Carry on. Be miserable. Have at it.

The Such Were Some of You Argument

More than once as a younger man, I made the mistake of responding to the confessions of friends in spiritual distress over their own guilt with an argument that boiled down to “God has forgiven worse”. You know, the Such Were Some of You argument.

Oh, don’t get me wrong: it’s a legitimate argument. It’s gospel truth. And I find great personal comfort in the fact that:
“… neither the sexually immoral, nor idolaters, nor adulterers, nor men who practice homosexuality, nor thieves, nor the greedy, nor drunkards, nor revilers, nor swindlers will inherit the kingdom of God. And such were some of you. But you were washed, you were sanctified, you were justified in the name of the Lord Jesus Christ and by the Spirit of our God.”
So, yeah, some of those sins were characteristic of me too. I was there back in the day, and I’m not there now. Praise the Lord for that.

But that fact that a long list of worse sinners can be produced at any point does not diminish your specific culpability, or mine. “Whoever keeps the whole law but fails in one point has become guilty of all of it.” And further, it doesn’t (or shouldn’t) make us feel any better about our own sin. It’s a bad argument to throw at a person who has not yet repented.

Misery and Action

You say, “What do you mean, ‘not repented’? I’m totally miserable here. I’ve never been so unhappy in my life.”

I suppose I could answer that with a word study on the meaning of biblical repentance, but that’s something you can discover with a Google search and two minutes at GotQuestions. They’ve totally nailed it, so I won’t reinvent the wheel.

But let me just illustrate the meaning of true repentance from the Old Testament. Here’s the situation: Israel has sinned against God over and over again, despite his constant help and deliverance, by plunging repeatedly into idolatry every time their lives improve. And once again they cry out to God for deliverance.

“ ‘You have forsaken me and served other gods; therefore I will save you no more. Go and cry out to the gods whom you have chosen; let them save you in the time of your distress.’ And the people of Israel said to the Lord, ‘We have sinned; do to us whatever seems good to you. Only please deliver us this day.’ So they put away the foreign gods from among them and served the Lord, and he became impatient over the misery of Israel.”
Notice that initially God is unresponsive to the cry of his people. He says, “I will save you no more”. He’s had it with them, even though they appear to have changed their minds about who the real God is.

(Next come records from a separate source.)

{"compound": "Cu2GeMgSe4", "space_group": "I-42m", "method": "HSE", "calculated minimum vertical band gap [eV]": 1.308, "reciprocal of the direction-averaged inverse hole effective mass [m₀]": 0.349}
{"compound": "Y3GaAlN5", "space_group": "I4mm", "method": "HSE", "calculated minimum vertical band gap [eV]": 1.047, "reciprocal of the direction-averaged inverse hole effective mass [m₀]": 0.444}
{"compound": "Sc2GeO5", "space_group": "Cmc21", "method": "TM", "calculated minimum vertical band gap [eV]": 3.865}
{"compound": "MoO6Pb3", "space_group": "R-3", "method": "HSE12s", "calculated minimum vertical band gap [eV]": 2.198, "reciprocal of the direction-averaged inverse hole effective mass [m₀]": 0.519, "shear modulus (VRH average) [GPa]": 11.66, "E_Hill [GPa]": 33.14, "elastic constant C11 [GPa]": 85.63, "elastic constant C12 [GPa]": 60.81}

revPBE predicts that substitutional tin on the aluminum site (SnAl) in ScAlAs2 in R-3m, no. 166 (1-in-7 replacement) has a density of states within about 0.4 eV of the Fermi energy of 0.276 states/eV per atom.
GGA-PBEsol predicts that substitutional phosphorus on the carbon site (PC) (site 1 of 2) in Si3CGe2 in Cm, no. 8 (1-in-6 replacement) has an energy of substitution of -1.4 eV.
GGA-PBEsol gives a neutral Ni vacancy in CoNi3Si8 in Pm-3m (24-atom cell) a mean outward relaxation of the nearest neighbours around the defect of -0.052 angstrom and a displacement d_max of the most displaced host atom of 0.238 angstrom.
GGA-PBE gives ordered Ta0.5Nb2.5S2O2 in Pm, no. 6 a mean Nb NN distance of 2.145 angstrom and a mean Ta NN distance of 2.123 angstrom.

Being miserable is not enough. Changing your mind is not enough. Even crying out to God is not enough. Why? Because God is hard-hearted? Not at all.

Put Away the Foreign Gods

The key is in the final sentence of the story: “So they put away the foreign gods from among them and served the Lord, and he became impatient over the misery of Israel.”

When the change of mind became a change of action, we see that God finally felt compelled to act. He could not leave the situation alone. As Paul puts his gospel, “I declared … that they should repent and turn to God, performing deeds in keeping with their repentance.”

Sure, true repentance occurs even before any deeds are performed, and maybe yours is the real deal. God knows perfectly well if your repentance is genuine long before you lift a finger.

Moreover, God has no interest in your good deeds if you think that by doing them you are somehow offsetting the sins of the past, piling your works on the other side of the scale and saying, “Look, God, I’m not so bad after all!” You are that bad. So am I.

Good deeds don’t undo bad deeds. They don’t fix the harm that we’ve done. There is no offset. With some sins, there is no practical way to make amends to those who have suffered. Maybe they’re dead now. Maybe they’re unreachable for other reasons. The clock cannot be turned back. The window cannot be unbroken. To believe that we can somehow undo the wicked things we’ve done is only to delude ourselves and trivialize the damage we’ve caused.

In Short

Forgiveness doesn’t come because you have somehow “fixed it”. You can’t. All that good deeds can ever accomplish is to demonstrate before the world and before heaven that your profession of repentance is not just worked-up, pointless drama-queenery, and that you have genuinely changed. 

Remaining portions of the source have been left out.